▸ Tasks:
1. Do these statements agree with the social media excerpt below: (a) the fastest growing group of UK Facebook users is aged 55 or over, (b) attracting new clients was the top answer in Intelliflo's 2018 survey, (c) that survey covered 379 Intelligent Office users? Answer yes or no for each and quote the deciding words.
2. Which social networks does the social media excerpt name? List them all.
3. According to the social media excerpt, what position does Mark McKenna hold at Putnam Investments?

▸ Excerpt:

It is not unusual to look up from scrolling through Instagram on my phone to see most other people in the train carriage on my daily commute doing the same – glued to their phones on one of the popular social media sites.

But using social media in a personal capacity is often quite different from using it to represent our professional side.

Some financial advisers have been developing their social media presence for a few years now and have built up a number of followers, connections or friends.

Others are yet to dip a toe into the social media platforms they have no doubt heard of but may be wondering how effective they really are when it comes to helping to grow their business.

“Social media is growing in importance in terms of an effective – and efficient – communication channel,” acknowledges Stuart Wilson, channel marketing director at more 2 life. 

“For example, the fastest growing cohort of Facebook users in the UK are aged 55 plus and there are now 6.4 million people of this age in the UK who regularly use Facebook.”

He suggests: “Although every social media platform has its own distinct ‘personality’ and idiosyncrasies – and certainly some are dominated by a much a younger user base (Instagram, for example) – advisers who are not engaging with clients and prospects via social media could be missing out on developing closer ties, as well as new business opportunities.”

Digital contact

Establishing and developing a presence on social media works both ways – advisers benefit from promoting their skills and awareness of their business or brand.

Meanwhile, advisers’ clients and prospective clients may want to engage in financial issues on platforms such as Twitter and LinkedIn.

As Mark McKenna, head of global marketing at Putnam Investments, notes: “Clients have an expectation that they’re going to be contacted more digitally, and they want to consume content more digitally, and these advisers want to grow these businesses.”

Intelliflo's 2018 social media survey, conducted among 379 users of its Intelligent Office, reveals that asked why their company gets involved in social media, the top answer (56 per cent) was ‘to be seen to be keeping up with modern communications systems’, with last year’s top answer, ‘to attract new clients’, in second place.

Intelliflo reports other reasons in order of rank include:

  • To keep up to date with financial news and events - 43 per cent, down from 44 per cent in 2017.
  • To communicate with existing clients - 41 per cent, down from 46 per cent in 2017.
  • To help with search engine optimisation - 39 per cent compared to 43 per cent in 2017.
  • To see what competitors are doing - 16 per cent, up from 12 per cent in 2017.
  • Not sure, seems like we should be doing something - 9 per cent said, compared to 10 per cent in 2017.
  • No idea - 4 per cent, compared to 2 per cent in 2017.

▸ Available data:
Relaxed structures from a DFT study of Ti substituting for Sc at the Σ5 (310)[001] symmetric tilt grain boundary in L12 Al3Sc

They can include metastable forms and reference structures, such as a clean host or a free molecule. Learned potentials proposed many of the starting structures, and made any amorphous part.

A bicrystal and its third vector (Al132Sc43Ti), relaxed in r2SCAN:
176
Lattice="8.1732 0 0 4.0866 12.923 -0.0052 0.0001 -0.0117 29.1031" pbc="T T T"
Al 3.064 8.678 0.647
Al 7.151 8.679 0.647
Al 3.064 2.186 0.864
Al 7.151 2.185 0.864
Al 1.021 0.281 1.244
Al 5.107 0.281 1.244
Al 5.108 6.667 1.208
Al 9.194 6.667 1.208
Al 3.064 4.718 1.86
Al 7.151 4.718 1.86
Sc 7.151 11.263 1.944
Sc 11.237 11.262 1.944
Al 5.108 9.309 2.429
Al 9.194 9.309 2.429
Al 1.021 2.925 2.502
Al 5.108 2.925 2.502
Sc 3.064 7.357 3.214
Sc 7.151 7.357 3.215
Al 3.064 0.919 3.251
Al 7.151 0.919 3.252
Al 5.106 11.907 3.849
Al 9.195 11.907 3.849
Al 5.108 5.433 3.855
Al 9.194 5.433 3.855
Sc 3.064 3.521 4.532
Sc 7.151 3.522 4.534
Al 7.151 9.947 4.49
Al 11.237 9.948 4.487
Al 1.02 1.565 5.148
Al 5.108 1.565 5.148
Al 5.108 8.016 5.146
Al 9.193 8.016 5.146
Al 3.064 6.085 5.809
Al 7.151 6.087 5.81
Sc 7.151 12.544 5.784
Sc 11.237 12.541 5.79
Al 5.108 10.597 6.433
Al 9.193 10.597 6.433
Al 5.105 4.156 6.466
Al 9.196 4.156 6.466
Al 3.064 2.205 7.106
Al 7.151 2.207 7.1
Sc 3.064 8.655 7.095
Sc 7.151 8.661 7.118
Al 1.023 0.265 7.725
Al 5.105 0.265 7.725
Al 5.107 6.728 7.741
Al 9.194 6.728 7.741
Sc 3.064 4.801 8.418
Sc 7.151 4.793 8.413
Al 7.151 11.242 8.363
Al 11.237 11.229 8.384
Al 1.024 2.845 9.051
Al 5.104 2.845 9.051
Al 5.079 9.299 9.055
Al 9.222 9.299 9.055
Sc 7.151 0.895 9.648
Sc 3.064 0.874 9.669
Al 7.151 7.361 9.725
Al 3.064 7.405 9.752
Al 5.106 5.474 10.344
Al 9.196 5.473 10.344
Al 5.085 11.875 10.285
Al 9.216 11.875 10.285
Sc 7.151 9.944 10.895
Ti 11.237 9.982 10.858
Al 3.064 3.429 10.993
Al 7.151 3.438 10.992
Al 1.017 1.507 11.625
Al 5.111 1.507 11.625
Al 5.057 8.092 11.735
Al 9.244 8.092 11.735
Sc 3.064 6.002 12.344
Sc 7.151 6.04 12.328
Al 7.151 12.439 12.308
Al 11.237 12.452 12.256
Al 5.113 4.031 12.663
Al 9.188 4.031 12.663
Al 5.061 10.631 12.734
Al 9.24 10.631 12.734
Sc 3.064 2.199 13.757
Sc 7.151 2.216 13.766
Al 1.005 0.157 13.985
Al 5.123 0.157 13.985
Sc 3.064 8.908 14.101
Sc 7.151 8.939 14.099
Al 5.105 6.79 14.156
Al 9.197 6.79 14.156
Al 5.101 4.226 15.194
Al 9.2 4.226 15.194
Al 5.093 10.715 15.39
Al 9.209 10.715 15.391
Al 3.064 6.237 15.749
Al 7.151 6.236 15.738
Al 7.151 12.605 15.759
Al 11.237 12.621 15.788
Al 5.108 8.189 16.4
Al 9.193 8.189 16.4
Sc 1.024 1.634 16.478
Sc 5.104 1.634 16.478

▸ Responses per task:
1.
(a) Yes: "the fastest growing cohort of Facebook users in the UK are aged 55 plus".
(b) No: "with last year’s top answer, ‘to attract new clients’, in second place".
(c) Yes: "conducted among 379 users of its Intelligent Office".

2. Instagram, Facebook, Twitter and LinkedIn.

3. Head of global marketing.